Voluntary disclosure
The banks are offered an escape net from legal action under a voluntary program of the Justice Department launched in 2013. Under this, Swiss banks can resolve potential criminal charges by disclosing cross-border activities on concealed assets of US bank account holders. The program seeks detailed information from the Swiss banks on the accounts maintained by US taxpayers that are under investigation.
Among the banks, Crédit Agricole handled 954 US-related accounts worth more than US$1.8 billion (approx. AU$2.5 billion) since August 2008, the Justice Department said. It said the banks were noticed for conduct that included transferring assets of some US-related accounts “in ways that concealed the U.S. connection to those accounts.”

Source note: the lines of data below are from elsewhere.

DFT results

B on O's site in rutile SnO2 (P42/mnm) (with the pure elements as reservoirs) was studied in HSE06 (remark: not checked against measurements), where its formation energy with Fermi level at valence band top (charge +3) equals -4.11 eV.
The tungsten interstitial in aluminium antimonide (in the growth that favours it most, with chemical potentials relative to the elements of 0 eV for W) was studied in r²SCAN+rVV10 with HSE06 band edges (remark: a lower state may be missing; not checked against measurements), where its formation energy with Fermi level at valence band top (charge +2) equals 3.20 eV, its formation energy with Fermi level at valence band top (charge +1) equals 3.41 eV, its formation energy with Fermi level at valence band top (charge 0) equals 4.05 eV, its formation energy with Fermi level at valence band top (charge -1) equals 5.79 eV, its formation energy with Fermi level at valence band top (charge -2) equals 7.88 eV and its formation energy with Fermi level in mid gap equals 4.05 eV.
A substitutional sulfur dopant in elemental silicon (in the growth that favours it most, with chemical potentials relative to the elements of -1.14 eV for S and 0 eV for Si) was studied in r²SCAN with HSE06 band edges (remark: not checked against measurements), where its formation energy with Fermi level at valence band top (charge +2) equals 1.36 eV, its formation energy with Fermi level at valence band top (charge +1) equals 1.77 eV, its formation energy with Fermi level at valence band top (charge 0) equals 2.60 eV and its formation energy with Fermi level in mid gap equals 2.34 eV.
Within r²SCAN with HSE06 band edges, a gadolinium dopant on a gallium site in IGZO (R3m, rhombohedral) (in the growth that favours it most, with chemical potentials relative to the elements of -7.92 eV for Gd and -3.76 eV for Ga) (remark: the guest's 4f shell is frozen; not checked against measurements) is found to have a formation energy with Fermi level at valence band top (charge 0) of 1.50 eV and a formation energy with Fermi level in mid gap of 1.50 eV.
The manganese interstitial in monoclinic zirconium oxide (P2_1/c, monoclinic) (in the growth that favours it most, with chemical potentials relative to the elements of 0 eV for Mn) was studied in r²SCAN with HSE06 band edges (remark: a lower state may be missing; the defect may not keep this charge in a larger cell; not checked against measurements), where its formation energy with Fermi level at valence band top (charge -3) equals 18.50 eV.
Within r²SCAN with HSE06 band edges, a silver dopant on an aluminum site in ordered In0.25Al0.75P (P-43m, cubic) (an ordered alloy, in the growth that favours it most, with chemical potentials relative to the elements of 0 eV for Ag and -1.42 eV for Al) (remark: the defect may not keep this charge in a larger cell; not checked against measurements) is found to have a formation energy with Fermi level at valence band top (charge +2) of 2.33 eV.
A cadmium dopant on an indium site in indium(III) phosphide (in the growth that favours it most, with chemical potentials relative to the elements of -0.04 eV for Cd and -0.47 eV for In) was studied in r²SCAN+rVV10 with HSE06 band edges + a hydrogenic model with r²SCAN's band mass (remark: not checked against measurements), where its formation energy with Fermi level at valence band top (charge 0) equals 1.08 eV.
Within HSE06, a sulfur dopant on an oxygen site in YAG (yttrium aluminum garnet) (Ia-3d, cubic) (with the pure elements as reservoirs) (remark: an unsure finite-size correction; not checked against measurements) is found to have a formation energy with Fermi level at valence band top (charge +6) of -4.72 eV.
Within r²SCAN with HSE06 band edges, Sc on Hf's site in HfO2 (Pca21) (in the growth that favours it most, with chemical potentials relative to the elements of -8.01 eV for Sc and -9.15 eV for Hf) (remark: not checked against measurements) is found to have a formation energy with Fermi level at valence band top (charge +1) of 0.89 eV, a formation energy with Fermi level at valence band top (charge -1) of 2.52 eV and a formation energy with Fermi level in mid gap of -0.52 eV.
The tungsten interstitial in aluminium nitride (in the growth that favours it most, with chemical potentials relative to the elements of 0 eV for W) was studied in r²SCAN with HSE06 band edges (remark: a lower state may be missing; the defect may not keep this charge in a larger cell; an unsure finite-size correction; not checked against measurements), where its formation energy with Fermi level at valence band top (charge +6) equals 1.73 eV.
An oxygen dopant on a selenium site in gamma-indium(II) selenide (R3m, rhombohedral) (on the 3a site with 3 In neighbours at a mean 2.65 Å, in the growth that favours it most, with chemical potentials relative to the elements of -3.19 eV for O and -1.31 eV for Se) was studied in r²SCAN+rVV10 with HSE06 band edges (remark: the defect may not keep this charge in a larger cell; not checked against measurements), where its formation energy with Fermi level at valence band top (charge -1) equals 2.72 eV.
The silicon interstitial in hexagonal cadmium(II) sulfide (in the growth that favours it most, with chemical potentials relative to the elements of 0 eV for Si) was studied in r²SCAN+rVV10 with HSE06 band edges (remark: a lower state may be missing; an unsure finite-size correction; not checked against measurements), where its formation energy with Fermi level at valence band top (charge +3) equals -0.46 eV.
Within r²SCAN with HSE06 band edges, an arsenic dopant on a fluorine site in alpha-aluminum trifluoride (in the growth that favours it most, with chemical potentials relative to the elements of 0 eV for As and -4.75 eV for F) (remark: not converged with the cell's size; an unsure finite-size correction; not checked against measurements) is found to have a formation energy with Fermi level at valence band top (charge +4) of -11.23 eV, a formation energy with Fermi level at valence band top (charge +3) of -8.10 eV and a formation energy with Fermi level at valence band top (charge +2) of -4.61 eV.
Within r²SCAN with HSE06 band edges, an indium dopant on a calcium site in calcium difluoride (Fm-3m, cubic) (in the growth that favours it most, with chemical potentials relative to the elements of 0 eV for In and -5.21 eV for Ca) (remark: a lower state may be missing; an unsure finite-size correction; not checked against measurements) is found to have a formation energy with Fermi level at valence band top (charge -5) of 44.65 eV.
Within r²SCAN with HSE06 band edges, the palladium interstitial in C-type yttrium(III) oxide (in the growth that favours it most, with chemical potentials relative to the elements of 0 eV for Pd) (remark: a lower state may be missing; an unsure finite-size correction; not checked against measurements) is found to have a formation energy with Fermi level at valence band top (charge +4) of -3.29 eV and a formation energy with Fermi level at valence band top (charge +3) of -2.50 eV.
A ruthenium dopant on an aluminum site in ordered Sc0.125Al0.875N (Cm, monoclinic) (an ordered alloy, on the 2a site with 4 N neighbours at a mean 1.91 Å, in the growth that favours it most, with chemical potentials relative to the elements of 0 eV for Ru and -2.23 eV for Al) was studied in r²SCAN with HSE06 band edges (remark: the host itself is unstable; the chemical potentials are unsure; the defect may not keep this charge in a larger cell; an unsure finite-size correction; not checked against measurements), where its formation energy with Fermi level at valence band top (charge +4) equals -0.07 eV.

The Justice Department also took a serious note of the practices of some banks in setting up overseas entities in places like Panama for holding client funds to conceal owners' true identities from US tax authorities.
Dormant accounts
Meanwhile, the Swiss Bankers Association posted information online with details such as names, nationalities and last-known residences of 2,600 owners of safe-deposit boxes and accounts that remained untouched for more than 60 years. For Swiss banks, dormant accounts have been a thorny issue for long. The list includes many nationalities, such as Iranians and Tunisians besides Europeans and Americans.
Swiss banks had been grappling with the problem of dormant assets for many years and were keeping them within their books without breaching laws of bank-secrecy. However, the information released on Wednesday marked a shift in Swiss regulations that came into effect in early 2015, reports The Wall Street Journal.
The Swiss bank lobby, Swiss Bankers Association, also praised the new regulations for ensuring “legal certainty to bankers” for rightful owners of inactive accounts. The office of the Swiss Banking Ombudsman was created in the 1990s, to mediate the claims on dormant assets.
In 1999, the assets left behind by Holocaust victims led to a settlement between Swiss banks such as UBS Group AG and Credit Suisse Group AG in a US $1.25 billion (approx. AU$1.6 billion) and the groups, which sought restitution of all dormant accounts.